Memory of an Echium, 2021
Oil and chalk on canvas
20 x 61 inches
"My painting 'Memory of an Echium' isn't just an impression of what I remember the plant looking like. I actually drew the shape from life, while referencing the Echiums out of my studio window. But by now I have been drawing Echiums non-stop for two months and have spent three years among them, in and around the university campus. The drawing is aided by my experience and my lengthened relationship with them. They've always been there, even when I paid less attention to them. I know their shape. I dream about echiums that do not exist. I see drawings of echiums clearly drawn by me but don't exist when I close my eyes.
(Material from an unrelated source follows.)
ZnIr2Se4 (Fd-3m) | r²SCAN | specific heat at constant volume at 298 K: 0.214 kJ/(kg K)
Ag2(NH3)4SO4 (P-421c) | r2SCAN+rVV10 and r2SCAN | maximum longitudinal piezoelectric coefficient e33*: 0.04 C/m2 | highest longitudinal piezoelectric charge constant d: 1.8 pC/N | max. piezo charge constant d (shear mode): 3.3 pC/N | absolute hydrostatic piezoelectric constant dh: 0.0 pC/N | maximum longitudinal piezoelectric voltage coefficient: 38.2 mV m/N | maximum k_t²: 0.1 %
ordered GeTe0.875Se0.125 (R3m), electron transport | HSE06+SOC | (PF/τ)_max (300 K, abs(S) ≥ 100 μV/K): 2.6 ×10¹⁰ W/(m K² s)
Ga2SeS2 (Imm2) | r²SCAN | phonon contribution to the Helmholtz free energy (T = 50 K): 38 meV atom⁻¹ | phonon contribution to the Helmholtz free energy (T = 100 K): 34 meV atom⁻¹ | phonon contribution to the Helmholtz free energy (T = 200 K): 17 meV atom⁻¹ | phonon contribution to the Helmholtz free energy (T = 298 K): -10 meV atom⁻¹ | phonon contribution to the Helmholtz free energy (T = 600 K): -135 meV atom⁻¹ | phonon contribution to the Helmholtz free energy (T = 1000 K): -359 meV atom⁻¹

I've also made many digital scans of Echiums and other botanical foliage - and moved around/explored these digital forms or computer impressions or artificial echoes. I am familiar with these forms and the polygonagonal and fuzzy and noisy imperfections they have.
This is reflected in my process of physically making the painting.
There are layers of paint, distorted with turpentine, and then decaying areas where I poured chemicals directly over the canvas. My memory is imperfect to visual reality, like digital echoes of reality, influenced and mediated by my experience and memory.
The final painting feels fuzzy, sticky, and thick. The plant form is distorted and rusty, affected by what surrounds it. It feels finite, a moment, soon it will be gone with something else in its place."